In the forum post about a Zero Inflated Poisson model that fails to converge, roughly what share of the target values equals zero?

> **SELECTED PASSAGE**:
——

Lately, I've been working with a risk model in Python.
My target variable is a frequency (float), which was calculated as
freq = number of events/total exposition
and my dataset is really unbalanced, so that the frequency distribution can be approximated to a Zero Inflated Poisson distribution (~98% of my target equals zero).
I've dealt with all of my features properly, one hot encoding the categorical ones (besides guaranteeing all categories make sense and have relevance) and scaling the numeric ones.
Still, I've been trying to fit a Zero Inflated Poisson GLM from statsmodel, which has been failing to converge:
from statsmodels.discrete.count_model import ZeroInflatedPoisson
model = ZeroInflatedPoisson(endog=y_train,
exog=X_train_prep,
exog_infl=X_train_prep)
modelzip = model.fit()
modelzip.summary()
The error I get is:
ConvergenceWarning: Maximum Likelihood optimization failed to converge. Check mle_retvals
Warning: Maximum number of iterations has been exceeded.
Current function value: 0.937949
Iterations: 35
Function evaluations: 37
Gradient evaluations: 37
I have no idea what's happening, since checking the model summary, I can see that most of my features coefficients have relevant p-values. The same convergence issue happens when I use the regular Generalized Poisson class from statsmodel: from statsmodels.discrete.discrete_model import GeneralizedPoisson
.
Another weird thing is that when I fit a Poisson using the class in statsmodel.api, I get no conversion problem (though, it's not what I want to use, since it's a regular Poisson, instead of a Zero Inflated):
import statsmodels.api as sm
model = sm.GLM(y_train,
X_train_prep,
family=sm.families.Poisson())
Does anyone know why I get this problem only with the statsmodels.discrete.count_model
class? And also, is there another Zero Inflated Poisson class in statsmodel apart from the one from statsmodels.discrete.count_model
, which is not converging?
Thank you!

——

> **DATA SUPPLIED**:
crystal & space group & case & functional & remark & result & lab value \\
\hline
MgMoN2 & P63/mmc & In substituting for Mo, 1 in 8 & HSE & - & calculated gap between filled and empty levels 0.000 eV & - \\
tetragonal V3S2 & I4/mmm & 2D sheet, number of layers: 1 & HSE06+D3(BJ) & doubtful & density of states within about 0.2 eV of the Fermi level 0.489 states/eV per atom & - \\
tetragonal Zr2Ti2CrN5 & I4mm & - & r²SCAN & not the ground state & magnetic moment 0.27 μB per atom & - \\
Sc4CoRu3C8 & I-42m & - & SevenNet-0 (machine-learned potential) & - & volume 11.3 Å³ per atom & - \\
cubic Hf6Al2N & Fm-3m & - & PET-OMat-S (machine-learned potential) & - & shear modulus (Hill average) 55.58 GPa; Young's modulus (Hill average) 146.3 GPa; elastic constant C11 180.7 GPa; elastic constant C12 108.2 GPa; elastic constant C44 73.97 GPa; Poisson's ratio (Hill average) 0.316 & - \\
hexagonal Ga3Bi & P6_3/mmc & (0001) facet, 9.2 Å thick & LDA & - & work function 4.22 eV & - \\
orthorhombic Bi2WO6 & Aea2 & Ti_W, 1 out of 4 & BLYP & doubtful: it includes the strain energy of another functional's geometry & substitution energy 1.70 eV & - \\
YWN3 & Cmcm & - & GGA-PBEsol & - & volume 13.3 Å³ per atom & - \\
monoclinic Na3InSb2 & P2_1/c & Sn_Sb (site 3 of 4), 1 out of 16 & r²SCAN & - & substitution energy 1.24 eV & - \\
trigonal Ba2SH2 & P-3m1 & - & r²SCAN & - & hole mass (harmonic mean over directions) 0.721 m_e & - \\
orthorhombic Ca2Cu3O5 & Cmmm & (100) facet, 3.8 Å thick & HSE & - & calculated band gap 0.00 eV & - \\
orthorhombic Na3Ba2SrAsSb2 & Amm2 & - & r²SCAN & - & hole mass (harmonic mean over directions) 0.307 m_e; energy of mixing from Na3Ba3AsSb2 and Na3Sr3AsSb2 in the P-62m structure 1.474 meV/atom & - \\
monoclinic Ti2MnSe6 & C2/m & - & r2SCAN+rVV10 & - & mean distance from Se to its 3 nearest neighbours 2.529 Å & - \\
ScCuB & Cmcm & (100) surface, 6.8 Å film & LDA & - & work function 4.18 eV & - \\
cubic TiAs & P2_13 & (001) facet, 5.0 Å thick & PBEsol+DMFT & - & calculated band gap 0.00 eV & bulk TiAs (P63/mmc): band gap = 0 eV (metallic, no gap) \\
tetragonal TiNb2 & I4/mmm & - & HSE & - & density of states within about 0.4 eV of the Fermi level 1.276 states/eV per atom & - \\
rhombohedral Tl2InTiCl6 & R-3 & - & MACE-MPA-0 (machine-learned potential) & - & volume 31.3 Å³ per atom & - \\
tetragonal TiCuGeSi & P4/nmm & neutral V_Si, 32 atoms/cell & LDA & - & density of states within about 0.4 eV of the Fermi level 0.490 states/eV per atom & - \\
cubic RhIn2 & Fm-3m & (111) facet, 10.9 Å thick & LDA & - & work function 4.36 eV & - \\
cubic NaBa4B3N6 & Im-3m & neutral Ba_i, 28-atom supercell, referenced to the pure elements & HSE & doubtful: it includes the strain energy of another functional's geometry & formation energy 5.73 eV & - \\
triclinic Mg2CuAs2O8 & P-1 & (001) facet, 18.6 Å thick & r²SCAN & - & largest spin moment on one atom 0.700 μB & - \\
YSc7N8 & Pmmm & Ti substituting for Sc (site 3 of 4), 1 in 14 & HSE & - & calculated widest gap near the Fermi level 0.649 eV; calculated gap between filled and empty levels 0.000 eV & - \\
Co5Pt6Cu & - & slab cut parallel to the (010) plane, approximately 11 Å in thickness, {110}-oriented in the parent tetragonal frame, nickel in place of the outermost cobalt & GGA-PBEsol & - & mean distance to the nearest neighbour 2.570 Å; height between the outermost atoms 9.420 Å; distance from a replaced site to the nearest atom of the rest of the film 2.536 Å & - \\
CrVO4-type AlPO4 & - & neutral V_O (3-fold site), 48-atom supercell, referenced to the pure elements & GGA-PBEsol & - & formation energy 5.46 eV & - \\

——

> **EXPECTED ANSWER**:
About 98%.